Add in the bonus confusion that you may not have even been trying to run vim, and in fact may not know what it is (hey, everyone's a beginner some time), but have landed there due to a default $EDITOR value.

[EDIT] also, a typical mid-level computer user's tendency to slap "ESC" when panicked. Ha!


Which OS/Linux distribution set default $EDITOR to vim? Personally I've never seen one, and I don't think vim is a sane default value for $EDITOR.


I dunno if it's actually vim or some variation on it, but it is the default on, for example, Arch Linux, although I believe most other distros dropped me into it as well (e.g. git commit / rebase -i).

If there is such a thing as user hostile in the world of CLI tools, then dropping the user unannounced into vi with some open buffer most definitely counts as user hostile.


Don't know about $EDITOR, but if you issue a git commit in Windows, and forget to specify -m, then you end up in vim.


In Jessie, visudo lands you in nano, unless you explicitly set the $EDITOR.


What are your thoughts on $VISUAL?


> you may not have even been trying to run vi

git rebase -i

For example


Ok, so anyone with any terminal experience but no vim experience would press <ctrl>-c.

Then, the program tells them "Type :quit<Enter> to exit Vim"

And if the user is capable of reading, they shouldn't have any problem.

If they don't know about ctrl-c, they shouldn't be using a terminal editor.


Try actually following those instructions. They don't work. There is a step missing, and you may get warnings even if you know to hit escape first.


You don't have to hit escape, ctrl-c puts you in normal mode.


If vim opens and that's the first thing you try, then it'll work, yeah.

But if you've typed anything, this won't quite work. <ctrl> c will take you out of insert mode, but won't offer any prompt. <ctrl> c again will bring up the quit prompt, but that's not intuitive the way doing it the first time is. And if you type the wrong thing after the first <ctrl> c, you'll break back into insert mode and have to take another run at it.

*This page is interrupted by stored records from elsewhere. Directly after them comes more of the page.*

Task: estimate the optB88-vdW//r2SCAN+rVV10 result for the reaction MoOF4 → MoF4* + O* on bare W(110) (1.13 nm² cell) (remark: r2SCAN+rVV10 missed its lab check on barriers; a higher saddle may lie on the way).
Answer: ΔE_TS (vs. separated reactants) -3.64 eV and largest barrier from a minimum on the path itself 0.11 eV

Task: estimate the PBE0-D3(BJ) on r2SCAN+rVV10 geometries result for the reaction In-O + H2O → In-OH + H-O of one molecule with one In-O bond in non-crystalline InGaZnO₄ (at one 2.27 Å bond picked as typical, with the attacked In bonded to 6 O, and the leaving O to 2 Ga, 1 Zn and 1 In at angles of 95°, 96° and 96° to the bond) (remark: barely checked against measurements; a learned potential made the glass; other bonds change too; probably about 0.2 eV too low, to judge by coupled cluster on molecules; the search is unsure in glasses with a metal; the attacked bond doesn't fully break; a higher saddle may lie on the way).
Answer: saddle-point energy (isolated molecule + pristine glass taken as zero) 1.40 eV

Task: estimate the r2SCAN+rVV10 result for the reaction AlMe3 → AlMe2* + Me* (AlMe3 = trimethylaluminium) at a full inhibitor layer of butanethiol (bound by BuSH → C4H9S* + ½ H2; 5.7 per nm²), less one molecule per cell, on Ru(0001) (clean surface) (1.57 nm² supercell) (remark: not checked against measurements; the top may be a constrained point on the way into the layer).
Answer: ΔE_TS (vs. separated reactants) -0.34 eV

Q: What does r2SCAN+rVV10 give for the reaction O-[C4H12NSi]* + MoOCl4 → O-MoOCl3* + [C4H12NSi]Cl at a full inhibitor layer of bis(dimethylamino)dimethylsilane (bound by SiMe2(NMe2)2 + H* → SiC4H12N* + C2H7N; 1.8 per nm²), less one molecule per cell, on amorphous Al₂O₃ surface with an OH density of 7.2 nm⁻² (1.11 nm² supercell) (remark: not checked against measurements; an unconfirmed saddle; one patch of a glass that a learned potential made; other bonds change too; the slab has a lower form)?
A: The ΔE_TS (vs. separated reactants) is -0.65 eV and the activation barrier from the adsorbed state is 0.41 eV.

Task: estimate the rev-vdW-DF2//r2SCAN+rVV10 result for the reaction [C5HF6O2]* + HfCp(NMe2)3 → NMe2* + [C5HF6O2]Hf(C5H5)(NMe2)2* (HfCp(NMe2)3 = (cyclopentadienyl)tris(dimethylamido)hafnium) at a full inhibitor layer of hexafluoroacetylacetone (enol) (bound by Hhfac → C5HO2F6* + ½ H2; 2.7 per nm²), less one molecule per cell, on Cu(111) (clean surface) (1.48 nm² supercell) (remark: not checked against measurements).
Answer: ΔE_TS (vs. separated reactants) 0.80 eV, activation barrier from the adsorbed state 1.71 eV and ΔE_rxn (separated reactants → adsorbed products) 0.11 eV

Q: What does rev-vdW-DF2//r2SCAN+rVV10 give for the reaction Ru(tmm)(CO)3 → Ru(tmm)(CO)2* + CO* (Ru(tmm)(CO)3 = tricarbonyl(trimethylenemethane)ruthenium) at a full inhibitor layer of aniline (bound by aniline → C6H6N* + ½ H2; 2.6 per nm²) on bare Mo(110) (1.54 nm² cell) (remark: not checked against measurements; from a constrained structure, not a true saddle; the inhibitors move aside, over an unknown barrier; the top may be a constrained point on the way into the layer)?
A: The ΔE_TS (vs. separated reactants) is 0.89 eV, the activation barrier from the adsorbed state is 1.32 eV and the ΔE_TS, inhibited minus uninhibited surface, each at its best site is 5.64 eV.

Task: estimate the r2SCAN+rVV10 result for the reaction O-H* + RuO4 → O-RuO3(OH)* at a full inhibitor layer of CF3COOH (bound by CF3COOH + OH* → C2O2F3* + H2O; 3.4 per nm²), less one molecule per cell, on amorphous SiO₂ surface with an OH density of 4.1 nm⁻² (1.45 nm² supercell) (remark: not checked against measurements; one patch of a glass that a learned potential made; the slab has a lower form).
Answer: ΔE_TS (vs. separated reactants) 0.76 eV, activation barrier from the adsorbed state 1.29 eV, ΔE_TS, inhibited minus uninhibited surface, each at its best site 0.13 eV and ΔE_rxn (separated reactants → adsorbed products) 0.59 eV

Q: What does r2SCAN+rVV10 give for the reaction N-H* + HfCp2Me2 → N-Hf(C5H5)2Me* + CH4 (HfCp2Me2 = bis(cyclopentadienyl)dimethylhafnium) at a full inhibitor layer of acetylacetone (enol) (bound by Hacac + NH2* → C5H7O2* + NH3; 3.4 per nm²), less one molecule per cell, on amorphous Si₃N₄ film surface with NH₂ and NH site densities of 4.3 and 4.3 nm⁻², respectively (1.16 nm² supercell) (remark: not checked against measurements; its edge-sharing tetrahedra may be unusually reactive; one patch of a glass that a learned potential made; the slab has a lower form)?
A: The ΔE_TS (vs. separated reactants) is 1.91 eV, the activation barrier from the adsorbed state is 2.72 eV, the ΔE_TS, inhibited minus uninhibited surface, each at its best site is 1.84 eV, the ΔE_rxn (separated reactants → adsorbed products) is 0.42 eV and the reaction energy including product desorption, relative to the separated reactants is -0.48 eV.

Task: estimate the rev-vdW-DF2//r2SCAN+rVV10 result for the reaction O-[C6H11]* + Ru(EtCp)2 → O-Ru(EtCp)* + [C6H11]EtCp (Ru(EtCp)2 = bis(ethylcyclopentadienyl)ruthenium) at a full inhibitor layer of 3-hexyne (bound by hexyne + H* → C6H11*; 2.7 per nm²), less one molecule per cell, on amorphous TiO₂ surface with an OH density of 4.1 nm⁻² (1.46 nm² supercell) (remark: not checked against measurements; an unconfirmed saddle; one patch of a glass that a learned potential made).
Answer: ΔE_TS (vs. separated reactants) 1.25 eV and activation barrier from the adsorbed state 2.20 eV

Task: estimate the r2SCAN+rVV10 result for the reaction Si-O + HF → Si-F + H-O of one molecule with one Si-O bond in amorphous SiOCN with 11% H (modelled as Si40O40N18C10H14) (at one 1.62 Å bond picked as typical, with the attacked Si bonded to 3 O and 1 N, and the leaving O to 2 Si at an angle of 120° to the bond) (remark: barely checked against measurements; the glass is a bond-switching model; probably about 0.2 eV too low, to judge by coupled cluster on molecules; the attacked bond doesn't fully break; a higher saddle may lie on the way).
Answer: saddle-point energy (isolated molecule + pristine glass taken as zero) 1.06 eV and activation energy E_a from the lowest-energy pre-reaction state at the bond 1.55 eV

Q: What does ωB97M-V//r2SCAN+rVV10 give for the reaction O-H* + Ru(EtCp)2 → O-Ru(EtCp)* + EtCpH (Ru(EtCp)2 = bis(ethylcyclopentadienyl)ruthenium) at a full inhibitor layer of butanethiol (bound by BuSH + OH* → C4H9S* + H2O; 3.3 per nm²) on amorphous HfO₂ surface with an OH density of 6.7 nm⁻² (1.19 nm² supercell) (remark: not checked against measurements; from a constrained structure, not a true saddle; one patch of a glass that a learned potential made)?
A: The ΔE_TS (vs. separated reactants) is 0.81 eV, the activation barrier from the adsorbed state is 1.78 eV and the ΔE_TS, inhibited minus uninhibited surface, each at its best site is -0.10 eV.

Q: What does r2SCAN+rVV10 give for the reaction Si-C + HBr → Si-Br + H-C of one molecule with one Si-C bond in hydrogenated amorphous silicon carbonitride (a-SiCN:H, 39 at.% H, Si₃₆N₂₂C₂₈H₅₄ cell) (attack on Si bonded to 1 N and 3 C, cleaving one typical 1.87 Å bond to C that carries 2 H and 2 Si, at 105°, 113° and 117° to that bond) (remark: barely checked against measurements; the glass is a bond-switching model; other bonds change too; probably about 0.2 eV too low, to judge by coupled cluster on molecules; the highest of 2 saddles)?
A: The saddle-point energy (isolated molecule + pristine glass taken as zero) is 1.93 eV and the activation energy E_a from the lowest-energy pre-reaction state at the bond is 2.37 eV.

Task: estimate the optB88-vdW//r2SCAN+rVV10 result for the reaction [C6H13S]* + Ru(tmm)(CO)3 → [C6H13S]Ru(tmm)(CO)2* + CO (Ru(tmm)(CO)3 = tricarbonyl(trimethylenemethane)ruthenium) at a full inhibitor layer of hexanethiol (bound by HexSH → C6H13S* + ½ H2; 5.6 per nm²), less one molecule per cell, on pristine TiN(100) (1.78 nm² supercell) (remark: not checked against measurements; a higher saddle may lie on the way; an unconfirmed saddle; other bonds change too).
Answer: ΔE_TS (vs. separated reactants) 2.34 eV

Task: estimate the r2SCAN+rVV10 result for the reaction Ru(tmm)(CO)3 → Ru(tmm)(CO)2* + CO (Ru(tmm)(CO)3 = tricarbonyl(trimethylenemethane)ruthenium) at a full inhibitor layer of acetic acid (bound by AcOH + OH* → C2H3O2* + H2O; 4.1 per nm²) on amorphous MoO3 with 4.1 OH per nm² (a model of molybdenum's native oxide) (1.46 nm² cell) (remark: not checked against measurements; from a constrained structure, not a true saddle; one patch of a glass that a learned potential made; the reference layer relaxed to a lower form).
Answer: ΔE_TS (vs. separated reactants) 1.20 eV and ΔE_TS, inhibited minus uninhibited surface, each at its best site 0.05 eV

Q: What does HSE06-D3(BJ)//r2SCAN+rVV10 give for the reaction O-[C6H11]* + Ru(EtCp)2 → O-Ru(EtCp)* + [C6H11]EtCp* (Ru(EtCp)2 = bis(ethylcyclopentadienyl)ruthenium) at a full inhibitor layer of 3-hexyne (bound by hexyne + H* → C6H11*; 3.0 per nm²) on hydroxylated m-ZrO₂(1̄11) with 4.5 bridging OH/nm² (1.33 nm² supercell) (remark: not checked against measurements; from a constrained structure, not a true saddle)?
A: The ΔE_TS (vs. separated reactants) is 7.85 eV and the activation barrier from the adsorbed state is 8.55 eV.

Q: What does r2SCAN+rVV10 give for the reaction Ru(cymene)(chd) → Ru(chd)* + cymene* (Ru(cymene)(chd) = (1,3-cyclohexadiene)(p-cymene)ruthenium) on bare C54-TiSi2(001) (1.57 nm² cell) (remark: this method missed its lab check on barriers; a higher saddle may lie on the way; a lower path may exist; other bonds change too; the saddle covers only part of the step; the saddle may be that of another motion; the slab has a lower form)?
A: The ΔE_TS (vs. separated reactants) is -2.11 eV.

Q: What does r2SCAN on r2SCAN+rVV10 geometries give for the reaction Si-H + NH3 → Si-NH2 + H2 of one molecule with one Si-H bond in hydrogenated amorphous silicon carbonitride (SiCN:H) with 21% H (modelled as Si46N32C26H28) (at one 1.49 Å bond picked for a low transition state, with the attacked Si bonded to 1 H and 3 C, and the leaving H to 1 Si) (remark: barely checked against measurements; the glass is a bond-switching model; other bonds change too; this glass's gap and easiest reactions may be those of defects; probably about 0.2 eV too low, to judge by coupled cluster on molecules; the highest of 2 saddles)?
A: The saddle-point energy (isolated molecule + pristine glass taken as zero) is 1.18 eV and the activation energy E_a from the lowest-energy pre-reaction state at the bond is 1.32 eV.

Q: What does PBE0-D3(BJ) on r2SCAN+rVV10 geometries give for the reaction Si-CH3 + H2O → Si-OH + CH4 of one molecule with one Si-CH3 bond in porous organosilicate glass (SiCOH) with two methyl groups to three Si (modelled as Si27C18O45H54) (at one 1.84 Å bond picked as typical, with the attacked Si bonded to 3 O and 1 C, and the leaving C to 3 H and 1 Si at angles of 111°, 111° and 111° to the bond) (remark: barely checked against measurements; the glass is a bond-switching model; probably about 0.2 eV too low, to judge by coupled cluster on molecules)?
A: The saddle-point energy (isolated molecule + pristine glass taken as zero) is 1.97 eV and the activation energy E_a from the lowest-energy pre-reaction state at the bond is 2.38 eV.

Q: What does PBE0-D3(BJ) on r2SCAN+rVV10 geometries give for the reaction Si-O + NH3 → Si-NH2 + H-O of one molecule with one Si-O bond in non-crystalline Si₂N₂O (for one representative 1.64 Å Si–O bond, attacked Si coordinated by 1 O and 3 N, leaving O by 2 Si, Si–O–Si angle 114°) (remark: barely checked against measurements; a learned potential made the glass; probably about 0.2 eV too low, to judge by coupled cluster on molecules; the attacked bond doesn't fully break)?
A: The saddle-point energy (isolated molecule + pristine glass taken as zero) is 2.74 eV.

Task: estimate the HSE06-D3(BJ)//r2SCAN+rVV10 result for the reaction Ru(tmm)(CO)3 → Ru(tmm)(CO)2* + CO (Ru(tmm)(CO)3 = tricarbonyl(trimethylenemethane)ruthenium) at a full inhibitor layer of acetic acid (bound by AcOH + OH* → C2H3O2* + H2O; 3.4 per nm²) on amorphous WO3 with 4.1 OH per nm² (a model of tungsten's native oxide) (1.46 nm² cell) (remark: not checked against measurements; from a constrained structure, not a true saddle; one patch of a glass that a learned potential made).
Answer: ΔE_TS (vs. separated reactants) 0.96 eV, activation barrier from the adsorbed state 1.83 eV and ΔE_TS, inhibited minus uninhibited surface, each at its best site -0.09 eV

Task: estimate the r2SCAN on r2SCAN+rVV10 geometries result for the reaction Si-F + HBr → Si-Br + HF of one molecule with one Si-F bond in fluorinated silicate glass (SiOF) containing 7 at.% F (Si₃₆F₈O₆₈ cell) (average of 3 typical bonds) (remark: barely checked against measurements; the glass is a bond-switching model; probably about 0.2 eV too low, to judge by coupled cluster on molecules).
Answer: saddle-point energy (isolated molecule + pristine glass taken as zero) 1.95 eV and activation energy E_a from the lowest-energy pre-reaction state at the bond 1.97 eV

Q: What does r2SCAN+rVV10 give for the reaction MoOF4 → MoOF3* + F* on Cu₂O(100) model of the Cu native oxide, with 5.6 bridging OH sites per nm² (1.43 nm² supercell) (remark: this method missed its lab check on barriers; a lower path may exist)?
A: The ΔE_TS (vs. separated reactants) is -0.82 eV.

Task: estimate the r2SCAN+rVV10 result for the reaction Si-CH3 + H2O → Si-OH + CH4 of one molecule with one Si-CH3 bond in OSG network (SiCOH) of composition Si₃₀C₁₀O₅₅H₃₀ with a third as many CH3 groups as silicon atoms (at one 1.83 Å bond picked as typical, with the attacked Si bonded to O at 1.61, O at 1.63, O at 1.65 and C at 1.83 Å, and the leaving C to 3 H and 1 Si at angles of 110°, 111° and 112° to the bond) (remark: barely checked against measurements; the glass is a bond-switching model; probably about 0.2 eV too low, to judge by coupled cluster on molecules).
Answer: saddle-point energy (isolated molecule + pristine glass taken as zero) 1.70 eV and activation energy E_a from the lowest-energy pre-reaction state at the bond 2.14 eV

Q: What does r2SCAN on r2SCAN+rVV10 geometries give for the reaction Ge-S + HF → Ge-F + H-S of one molecule with one Ge-S bond in amorphous GeS2 (at one 2.35 Å bond picked for a low transition state, with the attacked Ge bonded to 2 S, and the leaving S to 2 Ge at an angle of 83° to the bond) (remark: barely checked against measurements; a learned potential made the glass; probably about 0.2 eV too low, to judge by coupled cluster on molecules; the attacked bond doesn't fully break)?
A: The saddle-point energy (isolated molecule + pristine glass taken as zero) is 0.15 eV and the activation energy E_a from the lowest-energy pre-reaction state at the bond is 0.31 eV.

I remember getting stuck in vim because git bash uses it as a default editor. It happened when I forgot to enter a commit message, which meant that I started typing a commit message and thereby lost the useful prompt when I went to quit.

edit: per another thread, this gets far worse if you don't realize the ':' is active and not a prompt to "type: quit". That error sets off a maze that will never show you the prompt again to find your mistake.


E37: No write since last change (add ! to override)


In that case I'd just close the terminal window if I was running the terminal from a GUI session. Does that count?